Action item – From the listing below, copy only the lines running from the line that contains "O 0.012 6.856 12.18" to the line that contains "Mg 3.449 3.285 12.302", both included.

=== Task data ===

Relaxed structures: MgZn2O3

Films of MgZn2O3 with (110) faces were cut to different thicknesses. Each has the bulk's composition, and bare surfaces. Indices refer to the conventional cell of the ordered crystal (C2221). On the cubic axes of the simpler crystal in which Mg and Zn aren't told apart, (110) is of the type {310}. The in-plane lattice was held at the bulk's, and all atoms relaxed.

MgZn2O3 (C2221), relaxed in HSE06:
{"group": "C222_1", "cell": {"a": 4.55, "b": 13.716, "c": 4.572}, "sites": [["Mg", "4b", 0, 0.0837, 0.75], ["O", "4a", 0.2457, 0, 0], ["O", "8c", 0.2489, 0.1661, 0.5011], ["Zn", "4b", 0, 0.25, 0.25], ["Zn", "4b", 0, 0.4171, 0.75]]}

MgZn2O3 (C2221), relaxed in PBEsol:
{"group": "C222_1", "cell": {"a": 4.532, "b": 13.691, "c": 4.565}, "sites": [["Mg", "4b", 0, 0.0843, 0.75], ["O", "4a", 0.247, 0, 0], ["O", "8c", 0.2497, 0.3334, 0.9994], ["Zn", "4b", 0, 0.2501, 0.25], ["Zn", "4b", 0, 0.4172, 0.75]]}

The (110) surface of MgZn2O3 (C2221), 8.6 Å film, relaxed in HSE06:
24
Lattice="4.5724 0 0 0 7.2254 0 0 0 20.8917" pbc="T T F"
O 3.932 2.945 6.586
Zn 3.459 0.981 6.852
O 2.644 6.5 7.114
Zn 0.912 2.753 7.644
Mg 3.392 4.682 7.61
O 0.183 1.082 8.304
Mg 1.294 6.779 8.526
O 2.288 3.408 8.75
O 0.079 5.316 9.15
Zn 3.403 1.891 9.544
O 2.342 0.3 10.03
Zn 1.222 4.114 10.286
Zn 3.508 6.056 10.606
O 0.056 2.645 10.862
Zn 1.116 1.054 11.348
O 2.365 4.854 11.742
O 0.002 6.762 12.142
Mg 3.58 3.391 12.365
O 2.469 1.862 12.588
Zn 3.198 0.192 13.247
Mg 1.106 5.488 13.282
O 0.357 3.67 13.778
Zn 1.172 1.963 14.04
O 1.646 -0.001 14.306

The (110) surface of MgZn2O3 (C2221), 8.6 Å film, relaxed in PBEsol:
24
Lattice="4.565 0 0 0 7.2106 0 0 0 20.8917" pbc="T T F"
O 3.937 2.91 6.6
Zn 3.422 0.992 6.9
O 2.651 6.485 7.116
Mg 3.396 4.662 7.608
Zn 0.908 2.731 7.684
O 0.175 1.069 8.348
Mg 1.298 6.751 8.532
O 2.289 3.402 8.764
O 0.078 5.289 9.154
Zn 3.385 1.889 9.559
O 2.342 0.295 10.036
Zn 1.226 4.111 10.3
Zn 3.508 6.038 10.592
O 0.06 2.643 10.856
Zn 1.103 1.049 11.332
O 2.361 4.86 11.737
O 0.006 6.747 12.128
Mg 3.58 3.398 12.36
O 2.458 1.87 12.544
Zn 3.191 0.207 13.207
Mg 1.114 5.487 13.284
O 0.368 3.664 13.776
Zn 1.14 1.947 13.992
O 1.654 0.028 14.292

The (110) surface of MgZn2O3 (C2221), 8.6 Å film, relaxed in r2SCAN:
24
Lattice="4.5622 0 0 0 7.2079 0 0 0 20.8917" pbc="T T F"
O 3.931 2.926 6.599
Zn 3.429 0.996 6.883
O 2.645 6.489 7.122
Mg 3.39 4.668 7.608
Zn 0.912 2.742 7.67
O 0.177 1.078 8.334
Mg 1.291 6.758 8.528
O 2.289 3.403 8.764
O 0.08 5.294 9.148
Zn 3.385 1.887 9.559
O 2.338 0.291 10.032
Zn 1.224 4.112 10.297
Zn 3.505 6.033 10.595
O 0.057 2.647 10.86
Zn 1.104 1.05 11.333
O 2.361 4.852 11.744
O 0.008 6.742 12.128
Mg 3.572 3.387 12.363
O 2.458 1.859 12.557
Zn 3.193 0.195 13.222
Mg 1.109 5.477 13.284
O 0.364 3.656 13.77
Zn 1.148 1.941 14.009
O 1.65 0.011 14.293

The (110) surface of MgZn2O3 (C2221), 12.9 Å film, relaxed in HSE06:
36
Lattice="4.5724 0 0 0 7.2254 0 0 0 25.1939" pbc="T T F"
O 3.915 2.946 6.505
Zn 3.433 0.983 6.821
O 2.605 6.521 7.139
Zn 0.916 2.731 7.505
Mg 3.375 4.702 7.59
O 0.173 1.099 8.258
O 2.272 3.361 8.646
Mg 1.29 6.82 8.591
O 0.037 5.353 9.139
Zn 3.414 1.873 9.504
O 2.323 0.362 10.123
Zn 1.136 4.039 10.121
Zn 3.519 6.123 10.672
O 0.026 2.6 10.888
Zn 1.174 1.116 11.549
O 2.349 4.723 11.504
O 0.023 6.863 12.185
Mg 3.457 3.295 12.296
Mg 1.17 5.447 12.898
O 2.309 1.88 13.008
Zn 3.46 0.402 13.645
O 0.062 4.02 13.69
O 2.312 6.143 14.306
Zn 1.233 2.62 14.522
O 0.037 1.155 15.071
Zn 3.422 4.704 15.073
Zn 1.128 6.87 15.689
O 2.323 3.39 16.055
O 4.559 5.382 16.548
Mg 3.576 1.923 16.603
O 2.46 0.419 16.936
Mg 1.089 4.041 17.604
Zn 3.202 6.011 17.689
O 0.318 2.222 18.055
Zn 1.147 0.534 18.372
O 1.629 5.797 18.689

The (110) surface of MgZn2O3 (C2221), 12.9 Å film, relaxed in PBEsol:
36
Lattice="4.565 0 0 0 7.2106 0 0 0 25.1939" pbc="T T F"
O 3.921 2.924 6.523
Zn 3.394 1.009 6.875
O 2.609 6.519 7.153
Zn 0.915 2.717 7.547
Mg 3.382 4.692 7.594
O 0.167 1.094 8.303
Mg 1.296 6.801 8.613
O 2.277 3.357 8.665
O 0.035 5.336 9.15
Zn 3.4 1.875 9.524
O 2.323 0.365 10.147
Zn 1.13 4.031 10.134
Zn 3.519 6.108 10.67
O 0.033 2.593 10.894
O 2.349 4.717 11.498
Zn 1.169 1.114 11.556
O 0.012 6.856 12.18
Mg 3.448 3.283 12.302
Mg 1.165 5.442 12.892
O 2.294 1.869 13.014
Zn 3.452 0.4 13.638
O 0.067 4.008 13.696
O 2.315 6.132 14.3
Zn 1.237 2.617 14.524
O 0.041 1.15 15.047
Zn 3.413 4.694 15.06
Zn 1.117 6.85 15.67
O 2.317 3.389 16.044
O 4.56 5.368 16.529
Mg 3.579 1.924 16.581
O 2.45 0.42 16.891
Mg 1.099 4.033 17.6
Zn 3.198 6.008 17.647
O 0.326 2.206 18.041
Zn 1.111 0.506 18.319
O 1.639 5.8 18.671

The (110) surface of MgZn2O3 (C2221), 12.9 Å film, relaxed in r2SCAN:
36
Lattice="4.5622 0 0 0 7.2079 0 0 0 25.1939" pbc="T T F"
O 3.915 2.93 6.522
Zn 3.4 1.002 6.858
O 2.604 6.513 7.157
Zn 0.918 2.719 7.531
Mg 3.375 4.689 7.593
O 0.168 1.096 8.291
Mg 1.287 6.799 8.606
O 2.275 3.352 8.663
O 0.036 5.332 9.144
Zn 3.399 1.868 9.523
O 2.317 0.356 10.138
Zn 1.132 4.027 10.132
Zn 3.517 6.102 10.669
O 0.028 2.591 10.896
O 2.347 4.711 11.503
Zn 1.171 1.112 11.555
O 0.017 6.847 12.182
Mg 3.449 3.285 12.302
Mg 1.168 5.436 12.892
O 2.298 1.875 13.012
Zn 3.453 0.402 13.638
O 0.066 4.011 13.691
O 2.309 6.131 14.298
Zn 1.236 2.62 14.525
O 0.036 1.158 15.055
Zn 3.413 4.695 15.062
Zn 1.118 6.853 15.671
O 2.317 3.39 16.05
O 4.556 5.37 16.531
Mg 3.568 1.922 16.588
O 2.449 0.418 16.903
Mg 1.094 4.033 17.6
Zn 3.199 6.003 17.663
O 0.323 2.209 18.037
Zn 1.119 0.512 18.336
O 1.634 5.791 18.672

===

Result for this exercise –
O 0.012 6.856 12.18
Mg 3.448 3.283 12.302
Mg 1.165 5.442 12.892
O 2.294 1.869 13.014
Zn 3.452 0.4 13.638
O 0.067 4.008 13.696
O 2.315 6.132 14.3
Zn 1.237 2.617 14.524
O 0.041 1.15 15.047
Zn 3.413 4.694 15.06
Zn 1.117 6.85 15.67
O 2.317 3.389 16.044
O 4.56 5.368 16.529
Mg 3.579 1.924 16.581
O 2.45 0.42 16.891
Mg 1.099 4.033 17.6
Zn 3.198 6.008 17.647
O 0.326 2.206 18.041
Zn 1.111 0.506 18.319
O 1.639 5.8 18.671

The (110) surface of MgZn2O3 (C2221), 12.9 Å film, relaxed in r2SCAN:
36
Lattice="4.5622 0 0 0 7.2079 0 0 0 25.1939" pbc="T T F"
O 3.915 2.93 6.522
Zn 3.4 1.002 6.858
O 2.604 6.513 7.157
Zn 0.918 2.719 7.531
Mg 3.375 4.689 7.593
O 0.168 1.096 8.291
Mg 1.287 6.799 8.606
O 2.275 3.352 8.663
O 0.036 5.332 9.144
Zn 3.399 1.868 9.523
O 2.317 0.356 10.138
Zn 1.132 4.027 10.132
Zn 3.517 6.102 10.669
O 0.028 2.591 10.896
O 2.347 4.711 11.503
Zn 1.171 1.112 11.555
O 0.017 6.847 12.182
Mg 3.449 3.285 12.302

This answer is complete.